I am working on dataframe with python.
in my first dataframe df1 i have :
------ --------- ------------- -------------------------------
| ID | PUBLICATION TITLE | DATE | JOURNAL |
------ --------------------- -------------- ------------------
| 1 "a" "01/10/2000" "book1" |
| 2 "b" "09/03/2005" NaN |
| NaN "b" "09/03/2005" "book2 |
| 5 "z" "21/08/1995" "book4" |
| 6 "n" "15/04/1993" "book9\xc3\x28" |
--------------------------------------------------------------
Here I would like to clean my dataframe but I don't know how to do it in this case. Indeed there are two points which block me.
The first one is that lines 2 and 3 seems to be the same line because the title of the publication is the same and because I think that the title of the publication is unique to a newspaper
The second point is for the last line one to \xc3\x28.
How can I clean my dataframe in a smart way, to be able to use this code for other daataframe if possible?

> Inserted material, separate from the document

Computed values

CH2C(C)C(C)CH2O* → CH2C(C)C(C)CH2* + O* on Ru(0001) was studied in optB88-vdW//rev-vdW-DF2 (remark: not checked against measurements), where its surface reaction energy ΔE, each adsorbate in its own cell equals -1.19 eV. The reaction Mo(CO)6 → Mo(CO)5* + CO at a full inhibitor layer of butanoic acid (bound by nPrCOOH + NH2* → C4H7O2* + NH3; 4.3 per nm²), less one molecule per cell, on non-crystalline Si3N4 with 4.3 surface NH2 and 4.3 surface NH per square nanometer (supercell area of 1.16 nm²) was studied in optB88-vdW//r²SCAN+rVV10 (remark: not checked against measurements; its edge-sharing tetrahedra may be unusually reactive; one patch of a glass that a learned potential made; the separated products may be too high; the slab has a lower form), where its reaction energy from the separated reactants to the separated products equals 0.82 eV. Within r²SCAN+rVV10//rev-vdW-DF2, the reaction Mo(CH2CHCH2)(Cp)* → Mo(Cp)* + CH2CHCH2* on Mo(110) (remark: this method puts whole depositions too far uphill) is found to have a surface reaction energy ΔE, each adsorbate in its own cell of -0.24 eV. C6H6* + O* → cyclo[CCHCHCHCHCH]* + OH* on the Rh(211) surface was studied in r²SCAN+rVV10//rev-vdW-DF2 (remark: not checked against measurements; the slab's lower magnetic state isn't used), where its surface reaction energy ΔE, each adsorbate in its own cell equals -0.08 eV. Within r²SCAN+rVV10//rev-vdW-DF2, the reaction SiHCl2* → SiHCl* + Cl* on Si-terminated ZrSi2(021) (axes c < a < b) (remark: not checked against measurements) is found to have a surface reaction energy ΔE, each adsorbate in its own cell of -0.68 eV. BH3* → BH2* + H* on Ir(111) precovered with 13.6 F/nm² (A = 1.03 nm²) was studied in optB88-vdW//rev-vdW-DF2 (remark: not checked against measurements), where its surface reaction energy ΔE, each adsorbate in its own cell equals -0.83 eV. The reaction MoO2Cl2 → MoO2Cl* + Cl* at a full inhibitor layer of (dimethylamino)trimethylsilane (bound by SiMe3(NMe2) → SiC3H9* + C2H6N*; 1.3 per nm²), less one molecule per cell, on bare TiSi2(001) in the C54 phase (supercell area of 1.57 nm²) was studied in r²SCAN+rVV10 (remark: not checked against measurements; the slab has a lower form), where its ΔE_r for forming the adsorbed products from the non-interacting reactants equals -5.14 eV. Within HSE06-D3(BJ)//r²SCAN+rVV10, the reaction OH* + BuSH → SBu* + H2O (BuSH = butanethiol) on α-cristobalite SiO2(101) surface with a single-silanol density of 4.9 nm⁻² (supercell area of 1.63 nm²) (remark: not checked against measurements; the gaseous product is hardly bound there) is found to have a ΔE_r for forming the adsorbed products from the non-interacting reactants of 0.34 eV. The reaction H(g) + H* → H2(g) (abstraction by a radical) at a surface Si atom at a step's edge on hydrogen-terminated 4H-SiC (000-1) with bilayer-height steps (surface supercell of 2.62 nm²) was studied in rev-vdW-DF2//r²SCAN+rVV10 (remark: not checked against measurements), where its reaction energy from separated reactants to separated products equals -0.89 eV. Within rev-vdW-DF2, the reaction SiH2Cl2* → SiHCl2* + H* on Si-terminated Mo3Si(110) (remark: not checked against measurements) is found to have a surface reaction energy ΔE, each adsorbate in its own cell of 0.22 eV. the fragmentation SiCl2SiCl3(a) → SiCl3(a) + SiCl2(a) on (210)-oriented TiSi with silicon termination (axis convention b < c < a) was studied in RPBE//rev-vdW-DF2 (remark: not checked against measurements), where its surface reaction energy ΔE, each adsorbate in its own cell equals -0.27 eV. Within rev-vdW-DF2//r²SCAN+rVV10, the reaction O-H* + (O)2AlEt* → (O)3Al* + C2H6 (later ligand exchange; following O-H* + AlEt3 → O-AlEt2* + C2H6 and then O-H* + O-AlEt2* → (O)2AlEt* + C2H6; the grafted Al is bonded to one Al, two O and one OH of the surface) on hydroxylated α-Al2O3(0001), with 15.3 bridging OH per nm² (1.37 nm² cell) (remark: not checked against measurements) is found to have a reaction energy with products at infinite separation of 1.64 eV and a reaction energy to separated products at the most favourable site found of 1.31 eV. The reaction In (second layer) + Si (top layer) → In (top layer) + Si (second layer) (direct exchange between the top two layers; the two bonded atoms swap places directly, with no adatom or vacancy to help) on clean Si(001)-2×1, strained by −1.5% in its plane (2.29 nm² cell) was studied in rev-vdW-DF2//r²SCAN+rVV10 (remark: not checked against measurements; its electronic state is in doubt; the surface rearranged as it relaxed), where its reaction energy (negative = exothermic) equals -0.78 eV. Within optB88-vdW//rev-vdW-DF2, AlH3Cl* → AlH2Cl* + H* on Cu(111) (remark: this method puts whole depositions too far uphill) is found to have a surface reaction energy ΔE, each adsorbate in its own cell of -0.04 eV. Within r²SCAN+rVV10//rev-vdW-DF2, the reaction Co(EtCp)* → Co* + (EtCp)* on Co(0001) (remark: this method puts whole depositions too far uphill) is found to have a surface reaction energy ΔE, each adsorbate in its own cell of 0.21 eV. the reaction MoO(NH3)Cl2* → MoOCl2* + NH3* on Mo/N-terminated β-Mo2N(001) was studied in RPBE//rev-vdW-DF2 (remark: this method puts whole depositions too far uphill; the program warned about an electronic state), where its surface reaction energy ΔE, each adsorbate in its own cell equals 0.08 eV. Within rev-vdW-DF2, the reaction Ni(CO)2* → Ni(CO)* + CO* on Al/Ni-terminated NiAl(110) (remark: this method puts whole depositions too far uphill) is found to have a surface reaction energy ΔE, each adsorbate in its own cell of 0.39 eV. Within RPBE//r²SCAN+rVV10, the etch step (*Si)2SiF2 + F(g) → (*Si)SiF3 + *Si• (F• breaking the Si-Si back bond; once the site has reacted with 1 HF) on (2×1) Si(100) with H on every dimer atom, one each (cell area 1.18 nm²) (remark: not checked against measurements; the path was followed in a higher electronic state) is found to have a reaction energy from the separated reactants to the product of -3.67 eV. the HBr(a) → Br(a) + H(a) dissociation step on the Al/Sc-terminated Al3Sc(111) facet was studied in optB88-vdW//rev-vdW-DF2 (remark: not checked against measurements), where its surface reaction energy ΔE, each adsorbate in its own cell equals -1.93 eV. Within rev-vdW-DF2 on r²SCAN+rVV10 geometries, the reaction Si-H + H2O → Si-OH + H2 of one molecule with one Si-H bond in amorphous hydrogenated silicon carbonitride (a-SiCN:H) containing 39 at.% hydrogen (Si36N22C28H54 model) (at one 1.48 Å bond picked for a low product, with the attacked Si bonded to 2 H, 1 N and 1 C, and the leaving H to 1 Si) (remark: the same calculation in r2SCAN+rVV10 missed its lab check on reaction energies; the glass is a bond-switching model) is found to have a final-state energy relative to the free reactant molecule and pristine glass (by-product in the gas phase, negative if exoergic) of -1.19 eV. the reaction Ti(cyclo[CCHCHCHCH])Cl3* → TiCl3* + cyclo[CCHCHCHCH]* on Al-terminated Al3Ti(110) was studied in optB88-vdW//rev-vdW-DF2 (remark: this method puts whole depositions too far uphill), where its surface reaction energy ΔE, each adsorbate in its own cell equals 0.61 eV. Within RPBE//r²SCAN+rVV10, the reaction Hf(NEtMe)4 → Hf(NEtMe)3* + NEtMe* (Hf(NEtMe)4 = tetrakis(ethylmethylamido)hafnium) on bare W(110) slab (supercell area of 1.13 nm²) (remark: not checked against measurements) is found to have a ΔE_rxn (separated reactants → adsorbed products, surface annealed) of 0.39 eV. Within optB88-vdW//rev-vdW-DF2, CH3CCHC* dissociation to CH2CCHC* + H* on the CoSi(100) surface exposing both Co and Si (remark: not checked against measurements) is found to have a surface reaction energy ΔE, each adsorbate in its own cell of 0.50 eV. cleavage of hydrogen from surface-bound CH2CHC, with CHCHC and H both staying adsorbed, on tetragonal MoSi2(112) terminated by silicon was studied in RPBE//rev-vdW-DF2 (remark: not checked against measurements), where its surface reaction energy ΔE, each adsorbate in its own cell equals 0.05 eV. the reaction Si3H8* → SiH3SiH2SiH2* + H* on Ni/Si-terminated NiSi(111) precovered with 2.6 Si per nm² (1.16 nm² cell) was studied in optB88-vdW//rev-vdW-DF2 (remark: not checked against measurements), where its surface reaction energy ΔE, each adsorbate in its own cell equals -0.76 eV.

CodePudding user response:
First you should remove the row with ID = NaN. This can be done by:
df1 = df1[df1['ID'].notna()]
Then update the journal of the 2nd row:
df1.iloc[1, df1.columns.get_loc('JOURNAL')] = 'book2'
Finally, for the entry of 'book9\xc3\x28', you can update it by:
df1.iloc[4, df1.columns.get_loc('JOURNAL')] = 'book9'
CodePudding user response:
What type of encoding are you using. I recommend using "utf8" encoding for this purpose.